The filter was fabricated on a commercial SOI wafer via electron-beam lithography (EBL) and plasma etching. Optical characterization employed a fiber probe station with a tunable laser source for signal injection and optical power sensors for output detection. Figure 7a schematically shows the characterization circuit for the designed MWBG-based filter. An adiabatic coupler was designed to convert the backward-propagating TE1 mode into the TE0 mode at the drop port. Figure 7b shows a scanning electron microscope (SEM) image of the fabricated MWBG.

Figure 8 shows the measured normalized spectral response after calibrating out the insertion losses of the input and output grating couplers (GCs). The response exhibits a multi-channel Gaussian profile consistent with the target response with the designed 4 nm channel separation achieved. However, the measured peak wavelengths (1567 nm and 1571 nm) exhibit a redshift relative to design values, and the 3 dB bandwidth of each channel (1.3 nm) is slightly wider than intended. Based on the Bragg condition, the redshift primarily results from an increase in the effective refractive index. Our further analysis, supported by SEM measurements, indicates that the unintended enlargement of the waveguide width during fabrication is the dominant factor contributing to the redshift. The sidelobe suppression ratio of 18 dB and the excess loss of 1.4 dB are also measured.
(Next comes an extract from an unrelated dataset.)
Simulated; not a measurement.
{"material": "amorphous SiO₂/largely crystalline HfO₂ with an oxide layer of 75% Be and 25% Li", "family": "dipole layers between amorphous silica and largely crystalline hafnia", "design": {"dopant": "Li", "codopant": "Be", "share": 75}, "added_cations_1e14_per_cm2": {"Be": 5.44, "Li": 1.81}, "method": "Learned potentials made this structure. NEP89 quenched the two films, and PET-MAD relaxed them, and then, with every mass set to 25 u, melted the middle of the stack at 5000 K, held it at 3200 K for 4.5 ps, cooled it to 1400 K in 9 ps and then to 100 K, and relaxed it. r²SCAN at 500 eV (PAW, Γ point, dipole correction) then relaxed it for up to 12 steps, towards 0.12 eV/Å. Atoms tagged 0 stayed where the potentials put them, and those tagged 2 moved as one body. The undoped stacks' and crystalline oxides' values were calculated beforehand in the DFT code, with the same PAW files. A threshold shift is the vacuum step of a blank, which is the same stack with a layer of HfO₂, less this stack's.", "check_against_measurements": "This method missed its check: for six elements, differences between mean shifts were 0.32 V off, where 0.25 was allowed and predicting no change gives 0.44. That supports a large change's direction, and not its size. The other quantities are unchecked. No measured shift was compared for Be. No measured shift was compared for Li.", "limits": "There is no silicon channel, gate metal or fixed charge, and the layer was put at the interface by hand. The potentials have no explicit long-range electrostatics. PET-MAD's energies favour large dipoles more than r²SCAN's do, so it probably exaggerates differences between layers. The slab's free faces can set its gap. The melt's height is fixed by an assumed volume for each oxide, which the added thickness mostly repeats.", "note": "This is one small glass. Its step scatters from glass to glass by 0.6 to 1.2 V, depending on the layer, so only the mean of many is a prediction. A state's shares are as the DFT code divides it among the atoms, and another division would give other shares.", "zero_of_the_shifts": "The blank only adds HfO₂ to HfO₂, which should shift nothing, yet its vacuum step lies 0.26 ± 0.05 V from that of the stack with no layer, for an unknown cause. So the zero of these shifts is unsure by about that much, and those from the blank were mostly more negative than the measured ones. This layer's mean shift is negative from the blank and positive from the stack with no layer, so the calculation doesn't show which way it moves a threshold.", "threshold_shift_of_all_cells_V": {"mean": -0.21, "standard_error": 0.079, "cells": 128, "mean_from_the_stack_with_no_layer": 0.055}, "r2SCAN": {"vacuum_step_hafnia_less_silica_eV": -0.716, "slab_gap_eV": 4.478, "highest_filled_state_shares": {"O": 0.95, "Si": 0.0, "Hf": 0.05, "Be": 0.0, "Li": 0.0}, "lowest_empty_state_shares": {"O": 0.39, "Si": 0.0, "Hf": 0.6, "Be": 0.0, "Li": 0.0}, "threshold_shift_V": -0.386, "largest_force_left_eV_per_angstrom": 0.064, "dopants": {"Be": {"effective_coordination_number": 3.33, "oxygen_bond_angstrom": 1.586, "share_of_its_oxygens_on_Si": 0.41, "share_of_its_oxygens_on_Hf": 0.76}, "Li": {"effective_coordination_number": 3.22, "oxygen_bond_angstrom": 1.955, "share_of_its_oxygens_on_Si": 0.38, "share_of_its_oxygens_on_Hf": 0.75}}, "Si_O_Si_bridges": 42, "oxygens_on_one_Si": 12, "O_O_bonds": 0}, "structure_from_the_learned_potentials": {"cell_angstrom": [10.5, 10.5, 27.0], "elements": "O Si O Si O O Si Si O Si O Si O O O O Si O O O O Si Si O O O Si O O O O O Si O O O O Si O O O O Si O O Si Si Si O O O Si O O Si O O O O O O Si Si O O O O O Si Si Si Si O O O O O Hf O Hf O Hf O O O O Hf O O O Hf O O O Hf Hf O O O O O Hf O O O Hf O O O O O Hf Hf Hf Hf Hf Hf O O Hf O O O O Hf Hf O Hf O O Hf O Hf O O O O Hf Hf Hf O O O O O O Be Be Li Li O O O O Be Be O Be Be", "tags": "110001111000001110101000011001101010100010010100000011001001111111111100121211121111221212211211111221221222122112122122212212122222111122121211111111111111111", "positions_angstrom": [[0.399, 8.008, 14.482], [9.309, 0.982, 11.289], [5.775, 4.204, 5.273], [0.482, 7.724, 5.917], [7.397, 4.171, 7.283], [2.953, 3.739, 9.686], [5.822, 0.96, 9.827], [4.863, 8.018, 13.796], [9.269, 2.383, 17.64], [7.151, 4.893, 5.836], [1.87, 5.605, 8.152], [2.647, 4.184, 8.162], [4.549, 8.046, 6.174], [10.038, 4.964, 7.148], [6.625, 2.3, 9.272], [2.668, 2.118, 11.705], [5.842, 7.131, 9.572], [0.224, 9.252, 5.372], [7.391, 7.762, 9.61], [6.677, 8.81, 7.287], [5.458, 1.362, 11.331], [1.114, 0.074, 5.825], [10.056, 5.0, 5.517], [2.691, 8.866, 8.078], [0.391, 0.531, 7.193], [3.654, 4.31, 12.302], [2.583, 3.69, 11.252], [0.072, 7.45, 7.492], [1.223, 1.496, 5.044], [10.31, 5.994, 9.706], [1.973, 7.652, 12.318], [8.544, 4.627, 5.012], [3.649, 9.428, 9.307], [0.797, 4.043, 5.036], [4.876, 3.941, 14.57], [3.434, 2.932, 5.328], [6.902, 10.25, 9.574], [5.918, 7.465, 6.806], [4.088, 4.281, 7.427], [10.306, 6.548, 5.034], [5.992, 8.817, 14.579], [8.363, 1.619, 7.378], [0.286, 5.98, 8.173], [8.638, 10.238, 12.192], [2.669, 10.062, 5.878], [1.663, 1.198, 12.604], [9.507, 0.617, 8.0], [7.537, 9.067, 8.633], [5.611, 6.534, 8.098], [2.092, 7.518, 5.865], [8.942, 9.605, 8.105], [4.738, 3.371, 6.23], [10.247, 6.403, 12.421], [9.492, 1.027, 9.645], [7.131, 2.637, 7.768], [1.788, 3.089, 7.29], [6.522, 4.162, 12.331], [5.706, 2.26, 7.001], [6.842, 6.506, 5.868], [8.532, 2.145, 12.146], [4.45, 0.338, 9.088], [0.97, 6.984, 13.434], [6.34, 5.76, 12.183], [5.719, 6.038, 10.709], [7.526, 8.364, 17.28], [1.108, 4.339, 11.376], [4.759, 8.311, 9.711], [2.645, 9.52, 10.564], [2.785, 9.028, 12.092], [10.328, 5.283, 11.153], [1.808, 2.898, 5.652], [3.081, 8.616, 6.512], [10.07, 8.082, 16.982], [2.01, 8.964, 21.984], [3.677, 5.338, 16.26], [5.51, 8.961, 21.98], [5.206, 7.686, 17.477], [0.236, 6.304, 17.719], [6.915, 2.888, 16.757], [3.761, 2.564, 21.546], [3.644, 7.491, 14.694], [2.888, 1.161, 15.594], [1.639, 5.628, 13.994], [3.988, 1.383, 14.035], [3.763, 4.034, 20.155], [7.262, 4.032, 20.164], [5.188, 3.898, 16.539], [2.019, 6.52, 21.928], [7.445, 0.212, 15.955], [0.26, 4.036, 20.167], [7.259, 2.559, 21.55], [4.001, 2.329, 16.792], [5.803, 0.165, 18.193], [9.009, 6.52, 21.935], [3.539, 6.576, 17.844], [8.65, 4.027, 15.858], [1.197, 2.209, 16.426], [8.621, 4.478, 13.898], [1.939, 5.375, 18.367], [2.014, 3.712, 21.976], [7.264, 1.307, 19.964], [7.548, 1.296, 17.727], [3.768, 6.562, 19.969], [0.252, 1.31, 19.969], [10.257, 5.057, 16.259], [5.513, 5.151, 20.452], [0.258, 9.282, 20.17], [7.263, 6.56, 19.973], [6.599, 1.946, 13.942], [3.759, 9.282, 20.163], [9.008, 3.711, 21.984], [5.048, 2.58, 12.889], [3.577, 5.493, 14.236], [3.761, 7.813, 21.556], [0.322, 1.032, 17.777], [0.26, 7.815, 21.563], [9.01, 5.152, 20.459], [3.742, 10.009, 16.442], [5.511, 1.268, 21.916], [7.26, 7.812, 21.56], [3.759, 1.307, 19.964], [1.065, 10.115, 16.199], [7.262, 9.279, 20.165], [5.512, 6.518, 21.929], [8.097, 0.882, 13.997], [0.258, 2.564, 21.554], [5.412, 5.194, 18.295], [5.511, 10.396, 20.446], [0.262, 6.562, 19.978], [9.008, 8.963, 21.988], [2.009, 10.399, 20.452], [5.508, 3.71, 21.976], [5.782, 9.389, 16.559], [4.348, 8.822, 12.487], [9.107, 10.33, 18.212], [8.892, 5.684, 18.355], [2.008, 1.272, 21.92], [9.008, 10.399, 20.453], [7.034, 6.491, 17.816], [2.013, 5.152, 20.454], [2.134, 7.886, 17.432], [9.006, 1.269, 21.927], [0.353, 1.058, 11.733], [9.363, 2.113, 14.937], [5.245, 6.448, 13.237], [8.926, 4.62, 11.443], [0.47, 8.7, 15.833], [0.388, 2.217, 15.101], [8.128, 8.401, 11.846], [3.979, 0.999, 18.168], [1.413, 1.897, 14.035], [7.082, 5.346, 16.196], [7.64, 6.661, 12.5], [2.164, 10.21, 12.993], [8.911, 8.934, 17.474], [8.142, 3.658, 12.44], [2.05, 0.096, 18.382], [8.797, 5.698, 12.92], [2.313, 9.471, 17.205]]}, "structure_after_r2SCAN": {"cell_angstrom": [10.5, 10.5, 27.0], "elements": "O Si O Si O O Si Si O Si O Si O O O O Si O O O O Si Si O O O Si O O O O O Si O O O O Si O O O O Si O O Si Si Si O O O Si O O Si O O O O O O Si Si O O O O O Si Si Si Si O O O O O Hf O Hf O Hf O O O O Hf O O O Hf O O O Hf Hf O O O O O Hf O O O Hf O O O O O Hf Hf Hf Hf Hf Hf O O Hf O O O O Hf Hf O Hf O O Hf O Hf O O O O Hf Hf Hf O O O O O O Be Be Li Li O O O O Be Be O Be Be", "tags": "110001111000001110101000011001101010100010010100000011001001111111111100121211121111221212211211111221221222122112122122212212122222111122121211111111111111111", "positions_angstrom": [[0.358, 7.873, 14.34], [9.298, 0.835, 11.252], [5.775, 4.204, 5.273], [0.482, 7.724, 5.917], [7.397, 4.171, 7.283], [2.978, 3.692, 9.655], [5.812, 0.942, 9.774], [4.853, 7.842, 13.701], [9.27, 2.12, 17.55], [7.151, 4.893, 5.836], [1.87, 5.605, 8.152], [2.647, 4.184, 8.162], [4.549, 8.046, 6.174], [10.038, 4.964, 7.148], [6.615, 2.301, 9.267], [2.591, 1.961, 11.564], [5.848, 7.123, 9.57], [0.224, 9.252, 5.372], [7.396, 7.76, 9.611], [6.677, 8.81, 7.287], [5.429, 1.261, 11.28], [1.114, 0.074, 5.825], [10.056, 5.0, 5.517], [2.691, 8.866, 8.078], [0.391, 0.531, 7.193], [3.618, 4.142, 12.265], [2.553, 3.55, 11.201], [0.072, 7.45, 7.492], [1.223, 1.496, 5.044], [10.277, 5.944, 9.686], [1.927, 7.559, 12.183], [8.544, 4.627, 5.012], [3.661, 9.425, 9.29], [0.797, 4.043, 5.036], [4.926, 3.8, 14.48], [3.434, 2.932, 5.328], [6.906, 10.255, 9.54], [5.918, 7.465, 6.806], [4.088, 4.281, 7.427], [10.306, 6.548, 5.034], [6.008, 8.626, 14.456], [8.363, 1.619, 7.378], [0.286, 5.98, 8.173], [8.592, 10.07, 12.094], [2.669, 10.062, 5.878], [1.657, 1.053, 12.542], [9.507, 0.617, 8.0], [7.537, 9.067, 8.633], [5.611, 6.534, 8.098], [2.092, 7.518, 5.865], [8.942, 9.605, 8.105], [4.738, 3.371, 6.23], [10.228, 6.249, 12.346], [9.514, 1.018, 9.622], [7.131, 2.637, 7.768], [1.788, 3.089, 7.29], [6.522, 4.024, 12.231], [5.706, 2.26, 7.001], [6.842, 6.506, 5.868], [8.54, 1.996, 12.099], [4.454, 0.326, 9.011], [0.966, 6.852, 13.313], [6.35, 5.623, 12.118], [5.728, 5.99, 10.664], [7.536, 8.102, 17.148], [1.076, 4.198, 11.286], [4.772, 8.309, 9.697], [2.66, 9.516, 10.546], [2.778, 8.924, 12.04], [10.298, 5.141, 11.085], [1.808, 2.898, 5.652], [3.081, 8.616, 6.512], [10.078, 7.818, 16.848], [2.027, 8.653, 21.845], [3.668, 5.106, 16.16], [5.527, 8.651, 21.841], [5.22, 7.414, 17.34], [0.24, 6.026, 17.586], [6.916, 2.641, 16.664], [3.778, 2.254, 21.407], [3.628, 7.328, 14.597], [2.879, 0.935, 15.481], [1.649, 5.515, 13.877], [3.978, 1.261, 13.938], [3.78, 3.723, 20.016], [7.279, 3.722, 20.025], [5.186, 3.653, 16.442], [2.036, 6.21, 21.789], [7.462, -0.031, 15.845], [0.277, 3.726, 20.028], [7.276, 2.249, 21.411], [4.012, 2.079, 16.678], [5.808, -0.112, 18.066], [9.026, 6.209, 21.796], [3.533, 6.341, 17.731], [8.647, 3.793, 15.775], [1.215, 1.976, 16.343], [8.621, 4.286, 13.816], [1.948, 5.114, 18.23], [2.031, 3.402, 21.837], [7.281, 0.997, 19.825], [7.554, 1.044, 17.622], [3.785, 6.251, 19.831], [0.269, 1.0, 19.83], [10.298, 4.78, 16.12], [5.53, 4.84, 20.313], [0.275, 8.972, 20.031], [7.28, 6.25, 19.834], [6.625, 1.791, 13.882], [3.776, 8.971, 20.024], [9.025, 3.401, 21.845], [5.075, 2.456, 12.851], [3.576, 5.324, 14.168], [3.778, 7.502, 21.418], [0.331, 0.774, 17.661], [0.277, 7.505, 21.424], [9.027, 4.842, 20.321], [3.748, 9.769, 16.302], [5.528, 0.958, 21.777], [7.277, 7.502, 21.421], [3.776, 0.996, 19.825], [1.06, 9.887, 16.065], [7.279, 8.969, 20.026], [5.528, 6.207, 21.79], [8.09, 0.677, 13.929], [0.276, 2.254, 21.415], [5.429, 4.922, 18.166], [5.528, 10.085, 20.308], [0.279, 6.252, 19.839], [9.025, 8.653, 21.849], [2.026, 10.089, 20.314], [5.524, 3.399, 21.838], [5.79, 9.126, 16.45], [4.335, 8.656, 12.403], [9.119, 10.053, 18.07], [8.904, 5.377, 18.204], [2.025, 0.962, 21.782], [9.025, 10.089, 20.314], [7.04, 6.232, 17.692], [2.03, 4.842, 20.315], [2.151, 7.652, 17.292], [9.023, 0.958, 21.788], [0.33, 0.791, 11.725], [9.377, 1.898, 14.865], [5.24, 6.279, 13.165], [8.905, 4.465, 11.352], [0.448, 8.492, 15.716], [0.4, 2.056, 15.029], [8.215, 8.203, 11.761], [3.983, 0.699, 18.029], [1.418, 1.812, 13.938], [7.089, 5.111, 16.075], [7.653, 6.503, 12.462], [2.199, 10.086, 12.999], [8.916, 8.678, 17.316], [8.145, 3.5, 12.375], [2.066, -0.186, 18.246], [8.793, 5.524, 12.877], [2.32, 9.231, 17.052]]}, "run_times": ["melt and quench of 2 cells with the learned potential PET-MAD, 64 runs (159 atoms): 2,230 to 5,603 s each on 4 vCPUs (AMD EPYC, Intel Xeon).", "r²SCAN relaxation, 128 runs (159 atoms): 107 to 1,411 s each on 16 vCPUs (AMD EPYC, Intel Xeon).", "HSE06 single point, 4 runs (159 atoms): 487 to 757 s each on 16 vCPUs (AMD EPYC, Intel Xeon)."]}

To investigate the influence of the grating strength κ(z) and phase φ(z), we also fabricated two MWBG variants: (1) grating maintaining κ(z) while with φ(z) = 0 and (2) grating with enhanced κ(z) while preserving φ(z).

Figure 9 presents the measured normalized spectral response of a MWBG with identical κ(z) to that in Figure 4a but with φ(z) = 0. The resulting spectrum exhibits seven channels showing non-uniform bandwidths and insertion losses, demonstrating significant differences from the target spectral response. This confirms that the simultaneous engineering of both grating strength and phase distributions is essential to achieve specific reflection spectral responses.

To enhance κ(z), the corrugation width was increased to 16 nm and 20 nm in two respective MWBGs, while maintaining the φ(z) profile identical to that in Figure 4b. As shown in Figure 10, the measured normalized spectra for both devices exhibited the targeted multi-channel Gaussian profile. The measured 3 dB bandwidths are 2.6 nm and 2.0 nm, respectively, with channel separations of 4.1 nm. Although the stronger grating strength broadens the spectra compared with Figure 8, it does not alter the spectral profile shape. Consequently, adjusting ∆W provides a means to mitigate the influence of fabrication errors.

4. Conclusions

In summary, we have presented a methodology for tailoring the complex responses of MWBGs. The comprehensive design flow is introduced, demonstrating its effectiveness through the realization of a multi-channel Gaussian-shaped SOI-based MWBG filter by implementing LPDM apodization. This approach enables flexible control over the complex responses of MWBG-based devices, such as couplers, switches, and add-drop multiplexers, allowing for the implementation of customized spectral functionalities.